The figure gives the \((x\text-t)\) plot of a particle in a one-dimensional motion. Three different equal intervals of time are shown. The signs of average velocity for each of the intervals \(1,\) \(2\) and \(3,\) respectively are:
1. | \(-,-,+\) | 2. | \(+,-,+\) |
3. | \(-,+,+\) | 4. | \(+,+,-\) |
If a body travels some distance in a given time interval, then for that time interval, its:
1. | Average speed ≥ |Average velocity| |
2. | |Average velocity| ≥ Average speed |
3. | Average speed < |Average velocity| |
4. | |Average velocity| must be equal to average speed. |
A car moves from \(X\) to \(Y\) with a uniform speed \(v_u\) and returns to \(X\) with a uniform speed \(v_d.\) The average speed for this round trip is:
1. | \(\dfrac{2 v_{d} v_{u}}{v_{d} + v_{u}}\) | 2. | \(\sqrt{v_{u} v_{d}}\) |
3. | \(\dfrac{v_{d} v_{u}}{v_{d} + v_{u}}\) | 4. | \(\dfrac{v_{u} + v_{d}}{2}\) |
A vehicle travels half the distance \(L\) with speed \(v_1\) and the other half with speed \(v_2,\) then its average speed is:
1. | \(\dfrac{v_{1} + v_{2}}{2}\) | 2. | \(\dfrac{2 v_{1} + v_{2}}{v_{1} + v_{2}}\) |
3. | \(\dfrac{2 v_{1} v_{2}}{v_{1} + v_{2}}\) | 4. | \(\dfrac{L \left(\right. v_{1} + v_{2} \left.\right)}{v_{1} v_{2}}\) |
The coordinate of an object is given as a function of time by \(x = 7 t - 3 t^{2}\), where \(x\) is in metres and \(t\) is in seconds.

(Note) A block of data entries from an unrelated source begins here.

Calculated properties

Task: estimate the HSE06 result for monoclinic GaAl2N3 (space group Cm).
Answer: bulk modulus in HSE06 208 GPa, shear modulus in HSE06 125 GPa and Young's modulus in HSE06 313 GPa

Task: estimate the r2SCAN result for the (110) surface of Ti2TaTl (space group Cmcm).
Answer: surface energy 1.52 J/m²

Q: What does r2SCAN give for MoMn3Ni12 (space group Im-3m)?
A: The net moment is 1.06 μB per atom.

Task: estimate the r2SCAN result for the (102) surface of SrCa3Cu (space group P21/m).
Answer: work function 2.79 eV

Q: What does r2SCAN give for interstitial O (O_i) in rhombohedral ordered Ga0.5Al1.5O3 (space group R-3)?
A: The binding energy of one added O atom is -3.59 eV, the volume that one added O atom takes up is 7.3 Å³ and the change of the cell's net moment with one O atom added is 0.00 μB.

Q: What does r2SCAN+rVV10 give for orthorhombic Sc3SbTe2 (space group Immm)?
A: The net moment is 0.00 μB per atom.

Task: estimate the r2SCAN result for monoclinic K2PbIn2O6 (001) (space group C2/m) (remark: may be polar).
Answer: surface energy 1.54 J/m²

Task: estimate the r2SCAN result for the (111) surface of Hf2TcGa2 (space group P4/mbm).
Answer: work function 4.21 eV

Q: What does r2SCAN give for rhombohedral Ta2Mn3Ir (10-17) (space group R-3m)?
A: The work function is 4.05 eV.

Task: estimate the r2SCAN result for the (221) surface of TiTaTc2 (space group Fm-3m).
Answer: work function 4.04 eV

Task: estimate the a hydrogen-like model (on r2SCAN's band mass) result for the H interstitial (H_i) in orthorhombic MgTa2N4 (space group Cmcm) (remark: a hydrogen-like estimate).
Answer: defect's donor level, below the conduction-band bottom 0.00 eV and defect's deepest level, from the nearer band edge 0.00 eV

Task: estimate the r2SCAN+rVV10 result for orthorhombic barium metavanadate (space group C222).
Answer: volume 15.5 Å³ per atom

Task: estimate the r2SCAN result for monoclinic CrPd16Si15 (space group Cm).
Answer: bulk modulus 158 GPa

Q: What does r2SCAN give for orthorhombic Al4SnO7 (space group Pmn21)?
A: The depth of the self-trapped hole's level is 1.82 eV and the hole self-trapping energy is 0.74 eV.

Q: What does HSE06, as a correction to r2SCAN+rVV10 give for tetragonal magnesium indium telluride (100) (space group I-4) (remark: about 0.4 eV less on a face of like energy)?
A: The ionisation energy by HSE06 is 6.25 eV and the electron affinity by HSE06 at the most stable face is 4.19 eV.

Q: What does r2SCAN give for antifluorite magnesium methanide?
A: The bulk modulus is 98 GPa.
As measured, it has a bulk modulus of 87 GPa (cubic).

Its average velocity over the interval \(t=0\) to \(t=4\) is will be:
1. \(5\) m/s
2. \(-5\) m/s
3. \(11\) m/s
4. \(-11\) m/s
A passenger arriving in a new town wishes to go from the station to a hotel located \(10\) km away on a straight road from the station. A dishonest cabman takes him along a circuitous path \(23\) km long and reaches the hotel in \(28\) min. The average speed of the taxi is:
1. | \(30\) km/h | 2. | \(49.3\) km/h |
3. | \(55.6\) km/h | 4. | \(60\) km/h |
A particle moving in a straight line covers half the distance with a speed of \(3~\text{m/s}\). The other half of the distance is covered in two equal time intervals with speeds of \(4.5~\text{m/s}\) and \(7.5~\text{m/s}\) respectively. The average speed of the particle during this motion is:
1. | \(4.0~\text{m/s}\) | 2. | \(5.0~\text{m/s}\) |
3. | \(5.5~\text{m/s}\) | 4. | \(4.8~\text{m/s}\) |
A car is moving along a straight line, say \(OP\) in the figure. It moves from \(O\) to \(P\) in \(18\) s and returns from \(P\) to \(Q\) in \(6.0\) s. The average velocity and average speed of the car in going from \(O\) to \(P\) and back to \(Q\) respectively are:
1. \(10\) m/s & \(10\) m/s
2. \(20\) m/s & \(30\) m/s
3. \(20\) m/s & \(20\) m/s
4. \(10\) m/s & \(20\) m/s
The position of an object moving along \(x\)-axis is given by \(x=a+bt^2\), where \(a=8.5\) m, \(b=2.5 \text{ ms}^{-2}\) and \(t\) is measured in seconds. Its average velocity between \(t=2.0\) s and \(t=4.0\) s is:
1. \(10~\text{m/s}\)
2. \(15~\text{m/s}\)
3. \(20~\text{m/s}\)
4. \(25~\text{m/s}\)